_Exercise details_: From the entries below, please output exactly the lines starting at the one containing "r2SCAN predicts that As2O5" and ending at the one containing "PBEsol predicts that", both included.
───
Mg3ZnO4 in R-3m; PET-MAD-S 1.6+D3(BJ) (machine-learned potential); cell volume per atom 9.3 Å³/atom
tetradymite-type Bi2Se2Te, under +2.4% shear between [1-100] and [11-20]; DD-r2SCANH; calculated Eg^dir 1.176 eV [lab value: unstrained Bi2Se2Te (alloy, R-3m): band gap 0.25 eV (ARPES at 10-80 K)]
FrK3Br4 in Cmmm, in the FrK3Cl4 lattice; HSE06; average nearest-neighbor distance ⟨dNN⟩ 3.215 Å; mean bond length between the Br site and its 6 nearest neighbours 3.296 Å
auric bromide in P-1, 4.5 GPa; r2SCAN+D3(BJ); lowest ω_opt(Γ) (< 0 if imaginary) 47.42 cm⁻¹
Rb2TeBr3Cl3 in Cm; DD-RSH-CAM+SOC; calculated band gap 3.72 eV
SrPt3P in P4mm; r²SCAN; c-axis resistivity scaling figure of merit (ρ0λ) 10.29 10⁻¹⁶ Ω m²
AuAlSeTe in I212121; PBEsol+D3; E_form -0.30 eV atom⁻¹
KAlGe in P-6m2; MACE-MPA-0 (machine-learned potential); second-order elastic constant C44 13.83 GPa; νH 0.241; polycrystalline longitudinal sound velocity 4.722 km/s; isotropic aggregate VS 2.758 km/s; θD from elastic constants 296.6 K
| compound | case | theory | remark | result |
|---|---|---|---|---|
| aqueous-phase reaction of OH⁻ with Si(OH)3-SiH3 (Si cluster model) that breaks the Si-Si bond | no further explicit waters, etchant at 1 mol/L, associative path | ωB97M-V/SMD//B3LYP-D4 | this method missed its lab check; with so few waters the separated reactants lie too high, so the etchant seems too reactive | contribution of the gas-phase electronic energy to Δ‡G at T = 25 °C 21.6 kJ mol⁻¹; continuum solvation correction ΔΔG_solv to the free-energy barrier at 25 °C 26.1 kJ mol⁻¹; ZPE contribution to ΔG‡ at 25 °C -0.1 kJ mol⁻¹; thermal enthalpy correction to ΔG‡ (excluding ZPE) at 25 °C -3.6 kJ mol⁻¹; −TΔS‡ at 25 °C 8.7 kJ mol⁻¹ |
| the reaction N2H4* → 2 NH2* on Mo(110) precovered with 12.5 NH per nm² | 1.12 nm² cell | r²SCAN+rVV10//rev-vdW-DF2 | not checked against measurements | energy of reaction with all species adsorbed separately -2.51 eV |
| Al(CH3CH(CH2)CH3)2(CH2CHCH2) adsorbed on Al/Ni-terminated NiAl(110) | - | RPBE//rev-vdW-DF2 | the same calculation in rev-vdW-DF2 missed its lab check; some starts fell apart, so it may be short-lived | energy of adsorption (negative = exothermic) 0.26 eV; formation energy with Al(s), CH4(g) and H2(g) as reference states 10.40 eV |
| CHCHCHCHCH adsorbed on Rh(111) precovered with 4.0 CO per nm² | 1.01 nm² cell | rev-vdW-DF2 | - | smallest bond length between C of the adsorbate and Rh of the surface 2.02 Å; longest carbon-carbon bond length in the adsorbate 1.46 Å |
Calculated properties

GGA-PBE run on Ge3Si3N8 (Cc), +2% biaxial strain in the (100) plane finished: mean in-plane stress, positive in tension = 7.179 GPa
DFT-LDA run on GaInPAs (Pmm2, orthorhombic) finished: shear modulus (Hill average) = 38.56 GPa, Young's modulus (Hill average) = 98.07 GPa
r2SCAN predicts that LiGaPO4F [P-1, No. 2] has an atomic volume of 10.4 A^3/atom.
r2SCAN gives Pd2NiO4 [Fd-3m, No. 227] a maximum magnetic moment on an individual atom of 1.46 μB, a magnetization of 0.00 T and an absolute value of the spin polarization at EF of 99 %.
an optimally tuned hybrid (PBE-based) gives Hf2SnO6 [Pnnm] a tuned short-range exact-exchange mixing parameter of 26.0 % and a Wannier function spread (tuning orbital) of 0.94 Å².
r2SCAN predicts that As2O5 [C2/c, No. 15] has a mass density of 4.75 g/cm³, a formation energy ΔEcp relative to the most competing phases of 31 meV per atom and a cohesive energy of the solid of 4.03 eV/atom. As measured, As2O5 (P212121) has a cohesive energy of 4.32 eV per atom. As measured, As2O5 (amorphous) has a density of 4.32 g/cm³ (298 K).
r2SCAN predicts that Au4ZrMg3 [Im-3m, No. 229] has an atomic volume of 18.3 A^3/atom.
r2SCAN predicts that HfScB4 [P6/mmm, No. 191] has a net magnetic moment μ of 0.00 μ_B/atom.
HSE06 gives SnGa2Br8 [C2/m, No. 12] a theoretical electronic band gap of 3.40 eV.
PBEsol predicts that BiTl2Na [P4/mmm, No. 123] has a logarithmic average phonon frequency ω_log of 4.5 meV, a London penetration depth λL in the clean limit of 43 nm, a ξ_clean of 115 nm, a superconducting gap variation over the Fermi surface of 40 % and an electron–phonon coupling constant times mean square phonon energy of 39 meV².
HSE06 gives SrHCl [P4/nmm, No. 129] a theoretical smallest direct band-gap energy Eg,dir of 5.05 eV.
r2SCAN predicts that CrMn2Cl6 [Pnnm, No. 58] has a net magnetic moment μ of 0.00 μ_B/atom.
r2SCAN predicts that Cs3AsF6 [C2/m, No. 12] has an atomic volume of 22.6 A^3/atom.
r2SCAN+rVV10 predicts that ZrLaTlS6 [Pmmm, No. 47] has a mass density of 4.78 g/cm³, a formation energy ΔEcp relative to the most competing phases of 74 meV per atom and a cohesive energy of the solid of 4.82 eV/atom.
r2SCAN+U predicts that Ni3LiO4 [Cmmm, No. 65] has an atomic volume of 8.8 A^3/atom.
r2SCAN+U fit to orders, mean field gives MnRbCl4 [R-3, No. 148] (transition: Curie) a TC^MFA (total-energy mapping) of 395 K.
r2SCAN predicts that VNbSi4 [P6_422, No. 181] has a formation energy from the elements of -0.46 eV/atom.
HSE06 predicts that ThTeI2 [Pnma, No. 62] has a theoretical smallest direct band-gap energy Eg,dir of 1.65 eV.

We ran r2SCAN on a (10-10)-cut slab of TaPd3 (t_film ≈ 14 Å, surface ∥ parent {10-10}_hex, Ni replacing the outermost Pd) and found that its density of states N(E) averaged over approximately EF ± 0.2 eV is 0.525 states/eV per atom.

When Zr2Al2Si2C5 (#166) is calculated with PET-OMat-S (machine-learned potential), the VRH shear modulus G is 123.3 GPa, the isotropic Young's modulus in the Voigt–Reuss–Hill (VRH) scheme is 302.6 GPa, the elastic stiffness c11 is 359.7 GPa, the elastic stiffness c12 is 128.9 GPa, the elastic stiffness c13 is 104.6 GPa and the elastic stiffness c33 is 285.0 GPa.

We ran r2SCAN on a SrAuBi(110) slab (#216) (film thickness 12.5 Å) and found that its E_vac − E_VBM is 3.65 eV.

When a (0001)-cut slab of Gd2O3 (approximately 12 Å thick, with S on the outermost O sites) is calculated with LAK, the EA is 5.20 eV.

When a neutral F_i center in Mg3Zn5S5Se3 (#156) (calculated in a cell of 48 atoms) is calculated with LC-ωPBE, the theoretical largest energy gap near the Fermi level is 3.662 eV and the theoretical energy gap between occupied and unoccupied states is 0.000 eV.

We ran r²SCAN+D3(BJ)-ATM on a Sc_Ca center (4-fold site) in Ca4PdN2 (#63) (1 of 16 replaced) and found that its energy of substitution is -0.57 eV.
───
_Result_:
r2SCAN predicts that As2O5 [C2/c, No. 15] has a mass density of 4.75 g/cm³, a formation energy ΔEcp relative to the most competing phases of 31 meV per atom and a cohesive energy of the solid of 4.03 eV/atom. As measured, As2O5 (P212121) has a cohesive energy of 4.32 eV per atom. As measured, As2O5 (amorphous) has a density of 4.32 g/cm³ (298 K).
r2SCAN predicts that Au4ZrMg3 [Im-3m, No. 229] has an atomic volume of 18.3 A^3/atom.
r2SCAN predicts that HfScB4 [P6/mmm, No. 191] has a net magnetic moment μ of 0.00 μ_B/atom.
HSE06 gives SnGa2Br8 [C2/m, No. 12] a theoretical electronic band gap of 3.40 eV.
PBEsol predicts that BiTl2Na [P4/mmm, No. 123] has a logarithmic average phonon frequency ω_log of 4.5 meV, a London penetration depth λL in the clean limit of 43 nm, a ξ_clean of 115 nm, a superconducting gap variation over the Fermi surface of 40 % and an electron–phonon coupling constant times mean square phonon energy of 39 meV².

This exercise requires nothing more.